■ **PROBLEM DETAILS**
According to the email about the TAP test for archive_cleanup_command and recovery_end_command, what is the postmaster PID for node "standby"?

■ **SOURCE DOCUMENT**
_ _ _ _ _
Re: pgsql: Add TAP test for archive_cleanup_command and recovery_end_comman

From: Andres Freund <andres(at)anarazel(dot)de>
To: Tom Lane <tgl(at)sss(dot)pgh(dot)pa(dot)us>
Cc: Michael Paquier <michael(at)paquier(dot)xyz>, pgsql-hackers(at)lists(dot)postgresql(dot)org
Subject: Re: pgsql: Add TAP test for archive_cleanup_command and recovery_end_comman
Date: 2022-04-07 17:52:10
Message-ID: 20220407175210.q44nnrvkovprxo2a@alap3.anarazel.de
Views: Raw Message | Whole Thread | Download mbox | Resend email
Thread:
Lists: pgsql-committers pgsql-hackers

Hi,

On 2022-04-07 13:40:30 -0400, Tom Lane wrote:
> Michael Paquier <michael(at)paquier(dot)xyz> writes:
> > Add TAP test for archive_cleanup_command and recovery_end_command
>
> grassquit just showed a non-reproducible failure in this test [1]:

I was just staring at that as well.

> # Postmaster PID for node "standby" is 291160
> ok 1 - check content from archives
> not ok 2 - archive_cleanup_command executed on checkpoint
>
> # Failed test 'archive_cleanup_command executed on checkpoint'
> # at t/002_archiving.pl line 74.
_ _ _ _ _
■ **INFORMATION SHOWN**
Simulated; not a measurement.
{"formula": "(NO2)ClO4", "space_group": "C2/c", "property": "effective masses", "method": {"name": "r²SCAN+rVV10 without spin–orbit coupling or phonons, as the bare bands' conductivity masses, averaged over each edge's carriers at 300 K", "program": "The DFT code and BoltzTraP2 26.3.1"}, "notes": ["A carrier's mass is the harmonic mean over directions.", "The distance to the next band is the least at one k-point, among the states within 0.1 eV of the edge.", "Values are capped at 50 mₑ. A heavier mass is only rough, and the interpolation's noise can make it far too light.", "Coordinates of k are in the reciprocal axes of the conventional cell.", "The remaining notes are on the crystal's structure and ground state.", "In a crystal of molecules, the gap in r²SCAN+rVV10 was typically 35 to 45% narrower than by G₀W₀ in our tests."], "caution": "Some of these results are doubtful; see the notes after them.", "values": {"electron_mass_mₑ": 37, "electron_masses_by_direction_mₑ": {"at 2° from [101]": 14, "at 16° from [10−1]": "over 50", "along b": "over 50"}, "electron_density_of_states_mass_mₑ": 35, "effective_density_of_conduction_states_at_300_K_per_cm3": 5.2e+21, "conduction_bottom_at": "near k = (0.33, 0.04, −0.17)", "distance_to_the_next_conduction_band_eV": 0.0, "hole_mass_mₑ": 15, "hole_masses_by_direction_mₑ": {"along b": 13, "at 16° from c": 14, "at 16° from the normal to the bc plane": 17}, "hole_density_of_states_mass_mₑ": 19, "effective_density_of_valence_states_at_300_K_per_cm3": 2.1e+21, "valence_top_at": "near k = (0, 0.43, 0)", "distance_to_the_next_valence_band_eV": 0.0}, "structure": {"cell": {"a": 8.924, "b": 6.95, "c": 7.124, "beta": 113.81}, "sites": [["N", "4e", 0, 0.1666, 0.25], ["Cl", "4e", 0, 0.6801, 0.25], ["O", "8f", 0.0539, 0.1956, 0.6249], ["O", "8f", 0.134, 0.439, 0.8803], ["O", "8f", 0.1355, 0.1664, 0.2972]], "relaxed_in": "r²SCAN+rVV10", "starting_structure": "a calculated one from the Materials Project"}, "ground_state": {"method": "r²SCAN+rVV10", "program": "dft", "energy_above_hull_meV_per_atom": 123, "magnetic_order": "none"}, "notes_on_the_results": {"notes": ["Electrons, whose edge lies at a point near k = (0.33, 0.04, −0.17): 14.5 mₑ at 2° from [101], 110 at 16° from [10−1] and 450 along b, with a harmonic mean of 37.3. Their density-of-states mass, with all bands and valleys, is 35.2 mₑ. At the edge's own wavevector, the next band lies 0.10 eV higher. Among the states within 0.1 eV of the edge, that vertical distance falls to zero.", "HSE06 puts the conduction bottom at Γ, so the electrons' masses may differ from these.", "A check of the slopes at some points suggests that the interpolation makes the electrons about 11% too heavy."], "on_the_method": {"known_error": "We have no test on crystals of molecules or on bands as narrow as its electrons' and holes', whose masses depend strongly on the functional, and whose real carriers often hop as small polarons."}}, "run_times": {"this_property": ["r²SCAN+rVV10 single point with band energies, 4 runs (16 atoms, 48 k-points): from 7 s (bands at 80 k-points) to 12 s (bands at 320 k-points) on 16 vCPUs (AMD EPYC), summing to 39 s.", "r²SCAN+rVV10 single point with band energies, 2 runs (16 atoms, 48 k-points): 7 s (bands at 1 k-point) and 9 s (bands at 28 k-points) on 4 vCPUs (AMD EPYC).", "BoltzTraP2, band interpolation and Boltzmann transport (16 atoms, 10 bands, 367 irreducible k-points): 7 s on 4 vCPUs (AMD EPYC).", "Together these used 12 vCPU-minutes."]}}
_ _ _ _ _
■ **ANSWER BELOW**
The postmaster PID for node "standby" is 291160.